> **Text section**:
-- Opening Marker --

All of lore.kernel.org
 help / color / mirror / Atom feed
From: "Vladimir V. Saveliev" <saveliev.v.v@gmail.com>
To: Jeff Mahoney <jeffm@suse.com>
Cc: ReiserFS Mailing List <reiserfs-devel@vger.kernel.org>
Subject: Re: [PATCH] reiserfs: > 8 TB fs support
Date: Tue, 07 Aug 2007 17:46:52 +0300	[thread overview]
Message-ID: <46B885DC.1030907@namesys.com> (raw)
In-Reply-To: <46B77DAD.3030805@suse.com>

Hello

yes, thanks for making a fix for this old bug.
I just made few trivial warnings below.

Jeff Mahoney wrote:
> Oops. My MUA still had the old address in it.
> 
>  The reiserfs disk format is designed to handle file systems up to
>  2^32-1 blocks, which at 4KiB blocks means ~ 16 TiB - 4KiB.
> 
>  Unfortunately, the superblock's s_bmap_nr value, which contains a
>  count of the number of bitmap blocks in the file system is a 16 bit
>  value. This limits the usable size of the file system to
>  8 TiB (4096^2 * 8 * 65536).

-- Closing Marker --

> **Task description**: According to the mailing list message about reiserfs support for file systems over 8 TB, what does the superblock's s_bmap_nr value contain?

> **Excerpted data**:
-- Opening Marker --

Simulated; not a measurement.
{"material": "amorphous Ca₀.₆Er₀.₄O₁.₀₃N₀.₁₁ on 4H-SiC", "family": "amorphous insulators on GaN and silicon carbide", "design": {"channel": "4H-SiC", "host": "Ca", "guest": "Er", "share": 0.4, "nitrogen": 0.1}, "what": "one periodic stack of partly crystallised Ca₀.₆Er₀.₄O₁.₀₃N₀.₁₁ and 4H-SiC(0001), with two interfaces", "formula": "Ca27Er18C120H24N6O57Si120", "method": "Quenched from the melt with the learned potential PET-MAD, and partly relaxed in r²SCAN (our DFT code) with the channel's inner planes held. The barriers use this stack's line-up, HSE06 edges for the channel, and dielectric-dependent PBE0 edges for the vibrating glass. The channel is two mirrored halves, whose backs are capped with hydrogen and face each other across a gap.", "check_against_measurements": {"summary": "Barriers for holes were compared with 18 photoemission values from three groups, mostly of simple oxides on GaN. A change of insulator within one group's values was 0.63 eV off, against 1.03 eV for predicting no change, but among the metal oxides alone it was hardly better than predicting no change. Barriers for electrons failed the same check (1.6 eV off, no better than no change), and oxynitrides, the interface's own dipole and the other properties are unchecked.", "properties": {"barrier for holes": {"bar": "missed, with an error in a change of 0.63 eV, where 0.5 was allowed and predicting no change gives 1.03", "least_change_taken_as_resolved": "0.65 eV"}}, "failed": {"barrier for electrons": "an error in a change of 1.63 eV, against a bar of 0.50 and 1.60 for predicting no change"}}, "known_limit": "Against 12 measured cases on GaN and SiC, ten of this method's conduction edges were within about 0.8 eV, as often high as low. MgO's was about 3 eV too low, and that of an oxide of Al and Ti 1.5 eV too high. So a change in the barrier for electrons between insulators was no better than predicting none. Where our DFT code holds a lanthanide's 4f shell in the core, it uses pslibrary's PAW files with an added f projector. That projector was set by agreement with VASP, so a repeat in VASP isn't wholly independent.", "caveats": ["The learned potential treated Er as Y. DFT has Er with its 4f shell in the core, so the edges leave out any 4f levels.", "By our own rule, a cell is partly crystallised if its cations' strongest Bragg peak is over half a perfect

-- Closing Marker --
-- Opening Marker --

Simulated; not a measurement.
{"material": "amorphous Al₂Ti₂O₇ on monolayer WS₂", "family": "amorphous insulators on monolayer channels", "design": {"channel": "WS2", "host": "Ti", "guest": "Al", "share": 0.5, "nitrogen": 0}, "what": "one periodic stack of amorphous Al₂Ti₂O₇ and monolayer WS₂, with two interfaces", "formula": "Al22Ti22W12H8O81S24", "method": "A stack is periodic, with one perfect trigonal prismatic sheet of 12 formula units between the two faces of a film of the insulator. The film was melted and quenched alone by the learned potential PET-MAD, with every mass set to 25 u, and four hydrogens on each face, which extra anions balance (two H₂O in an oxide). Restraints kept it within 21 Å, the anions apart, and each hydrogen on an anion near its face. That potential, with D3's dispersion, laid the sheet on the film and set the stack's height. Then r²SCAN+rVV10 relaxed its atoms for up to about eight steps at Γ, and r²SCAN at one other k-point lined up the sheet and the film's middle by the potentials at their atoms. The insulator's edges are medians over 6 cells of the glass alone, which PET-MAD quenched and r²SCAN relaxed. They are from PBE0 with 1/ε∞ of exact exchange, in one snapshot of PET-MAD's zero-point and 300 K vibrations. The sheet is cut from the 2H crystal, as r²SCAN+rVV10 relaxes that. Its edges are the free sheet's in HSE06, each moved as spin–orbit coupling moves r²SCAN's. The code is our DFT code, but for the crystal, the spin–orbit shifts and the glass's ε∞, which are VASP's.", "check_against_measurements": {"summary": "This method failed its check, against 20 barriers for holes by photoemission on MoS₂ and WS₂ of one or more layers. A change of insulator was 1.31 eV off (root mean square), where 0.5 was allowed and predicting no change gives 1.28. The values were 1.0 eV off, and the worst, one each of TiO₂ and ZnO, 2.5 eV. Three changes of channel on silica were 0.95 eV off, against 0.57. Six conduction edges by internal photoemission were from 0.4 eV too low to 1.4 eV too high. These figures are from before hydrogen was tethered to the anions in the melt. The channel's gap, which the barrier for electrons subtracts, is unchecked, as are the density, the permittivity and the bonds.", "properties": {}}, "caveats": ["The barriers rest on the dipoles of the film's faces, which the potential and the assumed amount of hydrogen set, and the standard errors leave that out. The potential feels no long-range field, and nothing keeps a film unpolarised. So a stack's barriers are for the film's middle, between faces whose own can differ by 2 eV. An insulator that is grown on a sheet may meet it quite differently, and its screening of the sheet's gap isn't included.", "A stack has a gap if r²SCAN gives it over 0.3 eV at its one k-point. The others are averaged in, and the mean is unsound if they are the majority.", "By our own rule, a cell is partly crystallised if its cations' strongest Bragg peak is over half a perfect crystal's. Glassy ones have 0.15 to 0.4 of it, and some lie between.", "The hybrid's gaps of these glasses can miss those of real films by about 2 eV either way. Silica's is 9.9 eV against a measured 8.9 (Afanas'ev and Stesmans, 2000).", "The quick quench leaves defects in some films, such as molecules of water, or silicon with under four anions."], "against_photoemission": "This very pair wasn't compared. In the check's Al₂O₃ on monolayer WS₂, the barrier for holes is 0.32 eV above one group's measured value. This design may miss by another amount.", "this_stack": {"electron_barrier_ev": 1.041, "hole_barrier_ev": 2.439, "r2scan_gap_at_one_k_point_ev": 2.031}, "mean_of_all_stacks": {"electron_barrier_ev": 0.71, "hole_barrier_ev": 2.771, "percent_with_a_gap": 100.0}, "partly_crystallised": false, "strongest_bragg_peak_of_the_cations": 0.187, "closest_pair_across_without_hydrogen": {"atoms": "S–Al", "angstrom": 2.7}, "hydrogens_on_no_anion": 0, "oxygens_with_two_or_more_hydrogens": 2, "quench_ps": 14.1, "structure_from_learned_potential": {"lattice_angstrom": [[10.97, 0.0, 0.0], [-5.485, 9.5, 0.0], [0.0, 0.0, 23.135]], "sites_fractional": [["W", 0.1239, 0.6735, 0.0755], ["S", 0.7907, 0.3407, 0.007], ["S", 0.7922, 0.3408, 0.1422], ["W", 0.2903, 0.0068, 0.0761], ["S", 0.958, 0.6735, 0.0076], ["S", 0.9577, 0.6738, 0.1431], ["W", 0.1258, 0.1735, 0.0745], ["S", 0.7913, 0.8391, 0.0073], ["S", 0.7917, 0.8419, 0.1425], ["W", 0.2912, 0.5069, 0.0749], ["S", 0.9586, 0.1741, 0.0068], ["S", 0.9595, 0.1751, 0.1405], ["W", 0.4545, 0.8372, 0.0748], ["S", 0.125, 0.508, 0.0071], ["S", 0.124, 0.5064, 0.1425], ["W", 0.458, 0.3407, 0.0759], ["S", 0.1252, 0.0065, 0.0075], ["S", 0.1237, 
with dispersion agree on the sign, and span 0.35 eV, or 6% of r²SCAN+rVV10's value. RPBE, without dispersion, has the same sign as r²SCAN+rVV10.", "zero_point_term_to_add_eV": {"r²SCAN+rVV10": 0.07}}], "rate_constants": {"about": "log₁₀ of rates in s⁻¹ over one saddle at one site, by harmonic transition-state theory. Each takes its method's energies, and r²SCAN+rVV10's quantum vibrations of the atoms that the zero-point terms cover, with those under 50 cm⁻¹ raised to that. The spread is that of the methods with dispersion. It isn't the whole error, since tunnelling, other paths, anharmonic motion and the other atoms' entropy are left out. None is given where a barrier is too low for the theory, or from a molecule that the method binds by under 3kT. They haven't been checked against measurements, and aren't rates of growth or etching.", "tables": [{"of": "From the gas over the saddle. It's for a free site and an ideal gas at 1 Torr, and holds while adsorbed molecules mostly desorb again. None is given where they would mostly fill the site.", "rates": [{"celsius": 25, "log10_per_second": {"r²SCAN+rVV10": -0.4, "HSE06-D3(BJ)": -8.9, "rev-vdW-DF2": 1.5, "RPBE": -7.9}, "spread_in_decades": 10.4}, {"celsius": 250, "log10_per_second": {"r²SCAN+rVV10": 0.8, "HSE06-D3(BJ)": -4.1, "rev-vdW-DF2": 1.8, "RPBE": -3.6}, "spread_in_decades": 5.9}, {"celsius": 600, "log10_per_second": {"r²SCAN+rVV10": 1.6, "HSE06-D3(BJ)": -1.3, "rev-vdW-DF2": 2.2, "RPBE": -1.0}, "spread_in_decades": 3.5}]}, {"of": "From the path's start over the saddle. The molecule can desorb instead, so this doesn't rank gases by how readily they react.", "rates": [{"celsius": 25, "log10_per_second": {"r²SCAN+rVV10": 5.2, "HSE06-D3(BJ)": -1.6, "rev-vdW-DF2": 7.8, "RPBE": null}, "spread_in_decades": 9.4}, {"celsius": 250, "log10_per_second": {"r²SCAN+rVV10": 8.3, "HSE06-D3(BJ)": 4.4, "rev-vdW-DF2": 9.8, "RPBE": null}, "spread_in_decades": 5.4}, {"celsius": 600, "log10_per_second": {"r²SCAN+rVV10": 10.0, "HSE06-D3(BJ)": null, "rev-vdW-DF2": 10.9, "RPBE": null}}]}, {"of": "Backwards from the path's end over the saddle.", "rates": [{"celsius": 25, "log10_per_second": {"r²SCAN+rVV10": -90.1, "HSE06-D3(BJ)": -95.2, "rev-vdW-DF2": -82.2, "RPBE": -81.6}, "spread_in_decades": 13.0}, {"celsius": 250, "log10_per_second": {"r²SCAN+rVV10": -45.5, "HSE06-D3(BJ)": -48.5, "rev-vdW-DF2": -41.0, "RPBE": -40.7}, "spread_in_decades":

-- Closing Marker --

> **Solved exercise**: A count of the number of bitmap blocks in the file system.